I must confess that I have a lot of sympathy for the Prime Minister. She and her colleagues will have to enter into a horrendously complex negotiation, steering a course that brings enough of her MPs with her without revealing all her bargaining chips to the other side. What form those bargaining chips take depends very much on what kind of Brexit the nation is deemed to want. But what does it want?

One of the first questions that I ask communities and their representatives about our clients’ development proposals is “what do you think?”. It’s the most obvious first question although getting the answer is not always an easy process. I have discoursed before about the importance of building trust – this is important if the discussion is going to take place around the opportunities that we can bring rather than threats.

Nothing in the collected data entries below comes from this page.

Computed values

crystal; case; functional; remark; result
amorphous SiO2 film surface with an areal OH density of 4.1/nm²; "RuO4 adsorbed on a full inhibitor layer of CF3COOH (bound by CF3COOH + OH* → C2O2F3* + H2O; 3.4 per nm²), less one molecule per cell,, 1.45 nm² of surface per supercell"; transition-state theory on optB88-vdW//r2SCAN+rVV10; "not checked against measurements; one patch of a glass that a learned potential made; the slab has a lower form; with estimated vibrations"; "Arrhenius activation energy of molecular desorption at 250 °C 0.41 eV; log10 k_des (k_des in s⁻¹) for desorption of the intact molecule at 150 °C 10.5; log10 k_des (k_des in s⁻¹) for desorption of the intact molecule at 250 °C 11.4; log10 k_des (k_des in s⁻¹) for desorption of the intact molecule at 350 °C 12.1"
amorphous Si3N4 with 4.3 NH2 and 4.3 NH per nm², carrying the product of N-H* + Ru(C6H6)(chd) → N-Ru(C6H6)(chd·H)*; H2 adsorbed, 1.16 nm² cell; transition-state theory on rev-vdW-DF2//r2SCAN+rVV10; "not checked against measurements; one patch of a glass that a learned potential made; the precursor's own reaction is doubtful; the slab has a lower form"; "Arrhenius activation energy of molecular desorption at 250 °C 0.05 eV; log10 k_des (k_des in s⁻¹) for desorption of the intact molecule at 150 °C 12.4; log10 k_des (k_des in s⁻¹) for desorption of the intact molecule at 250 °C 12.5; log10 k_des (k_des in s⁻¹) for desorption of the intact molecule at 350 °C 12.6; log10 k_des (k_des in s⁻¹) for desorption of the intact molecule at 450 °C 12.6"
amorphous HfO2 film surface with an areal OH density of 6.7/nm²; "tetrakis(tert-butoxo)hafnium adsorbed on a full inhibitor layer of bis(dimethylamino)dimethylsilane (bound by SiMe2(NMe2)2 + H* → SiC4H12N* + C2H7N; 1.7 per nm²), less one molecule per cell,, 1.19 nm² of surface per supercell"; transition-state theory on ωB97M-V//r2SCAN+rVV10; "not checked against measurements; crowded by its periodic images; one patch of a glass that a learned potential made; with estimated vibrations"; "Arrhenius activation energy of molecular desorption at 250 °C 1.52 eV; log10 k_des (k_des in s⁻¹) for desorption of the intact molecule at 150 °C 2.8; log10 k_des (k_des in s⁻¹) for desorption of the intact molecule at 250 °C 6.2; log10 k_des (k_des in s⁻¹) for desorption of the intact molecule at 350 °C 8.6"
clean Mo(110) surface; "MoCl5 adsorbed on a full inhibitor layer of diethyl disulfide (bound by Et2S2 → 2 C2H5S*; 2.6 per nm²), less one molecule per cell,, 1.54 nm² of surface per supercell"; transition-state theory on optB88-vdW//r2SCAN+rVV10; "not checked against measurements; the inhibitors move aside, over an unknown barrier; with estimated vibrations"; "Arrhenius activation energy of molecular desorption at 400 °C 5.97 eV; log10 k_des (k_des in s⁻¹) for desorption of the intact molecule at 250 °C -39.5; log10 k_des (k_des in s⁻¹) for desorption of the intact molecule at 400 °C -26.7; log10 k_des (k_des in s⁻¹) for desorption of the intact molecule at 550 °C -18.5"
Cu2O(100) with a bridging OH density of 5.6 nm⁻², as a model of the native oxide on Cu; "bis(ethylcyclopentadienyl)ruthenium adsorbed on a full inhibitor layer of (dimethylamino)trimethylsilane (bound by SiMe3(NMe2) + H* → SiC3H9* + C2H7N; 2.8 per nm²), less one molecule per cell,, 1.43 nm² of surface per supercell"; transition-state theory on HSE06-D3(BJ)//r2SCAN+rVV10; "not checked against measurements; with estimated vibrations"; "Arrhenius activation energy of molecular desorption at 250 °C 0.86 eV; log10 k_des (k_des in s⁻¹) for desorption of the intact molecule at 150 °C 8.0; log10 k_des (k_des in s⁻¹) for desorption of the intact molecule at 250 °C 10.0; log10 k_des (k_des in s⁻¹) for desorption of the intact molecule at 350 °C 11.3"
clean Cu(111) surface; "HfCl4 adsorbed on a full inhibitor layer of benzotriazole (bound by benzotriazole → C6H4N3* + ½ H2; 4.7 per nm²), less one molecule per cell,, 1.48 nm² of surface per supercell"; transition-state theory on rev-vdW-DF2//r2SCAN+rVV10; "not checked against measurements; the inhibitors move aside, over an unknown barrier; with estimated vibrations"; "Arrhenius activation energy of molecular desorption at 250 °C 1.01 eV; log10 k_des (k_des in s⁻¹) for desorption of the intact molecule at 150 °C 4.8; log10 k_des (k_des in s⁻¹) for desorption of the intact molecule at 250 °C 7.1; log10 k_des (k_des in s⁻¹) for desorption of the intact molecule at 350 °C 8.7"
clean W(110) surface; "Si2Cl6 adsorbed on a full inhibitor layer of (dimethylamino)trimethylsilane (bound by SiMe3(NMe2) → SiC5H14N* + ½ H2; 2.0 per nm²), less one molecule per cell,, 1.48 nm² of surface per supercell"; transition-state theory on rev-vdW-DF2//r2SCAN+rVV10; "not checked against measurements; its electronic state is in doubt; with estimated vibrations"; "Arrhenius activation energy of molecular desorption at 400 °C 0.65 eV; log10 k_des (k_des in s⁻¹) for desorption of the intact molecule at 250 °C 10.6; log10 k_des (k_des in s⁻¹) for desorption of the intact molecule at 400 °C 12.0; log10 k_des (k_des in s⁻¹) for desorption of the intact molecule at 550 °C 12.9"
amorphous TiO2 with 4.1 OH per nm²; "bis(ethylcyclopentadienyl)ruthenium adsorbed on a full inhibitor layer of trimethoxy(propyl)silane (bound by Si(nPr)(OMe)3 + H* → SiC5H13O2* + CH4O; 2.0 per nm²), less one molecule per cell,, 1.46 nm² cell"; transition-state theory on HSE06-D3(BJ)//r2SCAN+rVV10; "not checked against measurements; one patch of a glass that a learned potential made; with estimated vibrations"; "Arrhenius activation energy of molecular desorption at 250 °C 0.98 eV; log10 k_des (k_des in s⁻¹) for desorption of the intact molecule at 150 °C 6.5; log10 k_des (k_des in s⁻¹) for desorption of the intact molecule at 250 °C 8.8; log10 k_des (k_des in s⁻¹) for desorption of the intact molecule at 350 °C 10.3"
clean Ru(0001) surface; "H2O adsorbed on a full inhibitor layer of benzaldehyde (bound by benzaldehyde → C7H5O* + ½ H2; 2.5 per nm²), 1.57 nm² of surface per supercell"; transition-state theory on rev-vdW-DF2//r2SCAN+rVV10; "r2SCAN+rVV10 missed its lab check on layers' densities and losses; includes a rearrangement of the surface"; "Arrhenius activation energy of molecular desorption at 250 °C 0.48 eV; log10 k_des (k_des in s⁻¹) for desorption of the intact molecule at 150 °C 11.6; log10 k_des (k_des in s⁻¹) for desorption of the intact molecule at 250 °C 12.7"
amorphous Al2O3 film surface with an areal OH density of 7.2/nm²; "tricarbonyl(cycloheptatriene)molybdenum adsorbed on a full inhibitor layer of acetylacetone (enol) (bound by Hacac + OH* → C5H7O2* + H2O; 3.6 per nm²), less one molecule per cell,, 1.11 nm² of surface per supercell"; transition-state theory on HSE06-D3(BJ)//r2SCAN+rVV10; "not checked against measurements; one patch of a glass that a learned potential made; the slab has a lower form; with estimated vibrations"; "Arrhenius activation energy of molecular desorption at 250 °C 0.62 eV; log10 k_des (k_des in s⁻¹) for desorption of the intact molecule at 150 °C 10.5; log10 k_des (k_des in s⁻¹) for desorption of the intact molecule at 250 °C 12.0; log10 k_des (k_des in s⁻¹) for desorption of the intact molecule at 350 °C 12.9"
clean TiN(100) surface; "tricarbonyl(trimethylenemethane)ruthenium adsorbed on a full inhibitor layer of acetic acid (bound by AcOH → C2H3O2* + ½ H2; 5.6 per nm²), less one molecule per cell,, 1.78 nm² of surface per supercell"; transition-state theory on rev-vdW-DF2//r2SCAN+rVV10; "not checked against measurements; with estimated vibrations"; "Arrhenius activation energy of molecular desorption at 250 °C 0.77 eV; log10 k_des (k_des in s⁻¹) for desorption of the intact molecule at 150 °C 8.3; log10 k_des (k_des in s⁻¹) for desorption of the intact molecule at 250 °C 10.1; log10 k_des (k_des in s⁻¹) for desorption of the intact molecule at 350 °C 11.3"
amorphous Ta2O5 film surface with an areal OH density of 4.7/nm²; "HfCl4 adsorbed on a full inhibitor layer of butylphosphonic acid (bound by BuPO3H2 + OH* → PC4H10O3* + H2O; 4.7 per nm²), less one molecule per cell,, 1.27 nm² of surface per supercell"; transition-state theory on HSE06-D3(BJ)//r2SCAN+rVV10; "not checked against measurements; one patch of a glass that a learned potential made; the reference layer relaxed to a lower form; the slab has a lower form; with estimated vibrations"; "Arrhenius activation energy of molecular desorption at 250 °C 1.74 eV; log10 k_des (k_des in s⁻¹) for desorption of the intact molecule at 150 °C -3.3; log10 k_des (k_des in s⁻¹) for desorption of the intact molecule at 250 °C 0.7; log10 k_des (k_des in s⁻¹) for desorption of the intact molecule at 350 °C 3.4"
Mo native oxide, modeled as a-MoO3 with 4.1 OH/nm²; dichlorobis(cyclopentadienyl)hafnium adsorbed, 1.46 nm² of surface per supercell; transition-state theory on optB88-vdW//r2SCAN+rVV10; "not checked against measurements; one patch of a glass that a learned potential made"; "Arrhenius activation energy of molecular desorption at 250 °C 1.07 eV; log10 k_des (k_des in s⁻¹) for desorption of the intact molecule at 150 °C 5.6; log10 k_des (k_des in s⁻¹) for desorption of the intact molecule at 250 °C 8.0; log10 k_des (k_des in s⁻¹) for desorption of the intact molecule at 350 °C 9.7; log10 k_des (k_des in s⁻¹) for desorption of the intact molecule at 450 °C 10.8"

However, effective ‘chairmanship’ of a community’s discussion is also essential and there is not always a figure or body that can help a community work through the implications of change.

Anyone who has observed a planning committee can fully appreciate the qualities of a good committee chair. He or she must allow everyone to have their say, make sure the discussion stays on-topic, be firm but fair and, through constructive discussion, work the way towards a position that as many people as possible feel comfortable with. It is a difficult and delicate balance to strike. It is an important skill and a skill that can also be very useful outside the committee room among the community that is discussing change.

I have written before about the process that people go through when understanding, accepting, rejecting or influencing change. This process can end up distorted where there is no effective community leadership or chairmanship. This is a shame when it happens because it leads to unnecessary conflict between developers and communities and missed opportunities (a planning application is, among other things, a negotiation).

The past few weeks have seen a dramatic conflict between the Government, Parliament and the courts over the next steps towards Brexit. Parliament, with all its imperfections, will be playing a chairmanship role of sorts and will help to shape the debate around the kind of Brexit we want. In this new phase of the nation’s politics good chairmanship has never been so important. We are relying on it and you can bet we will notice if it is missing.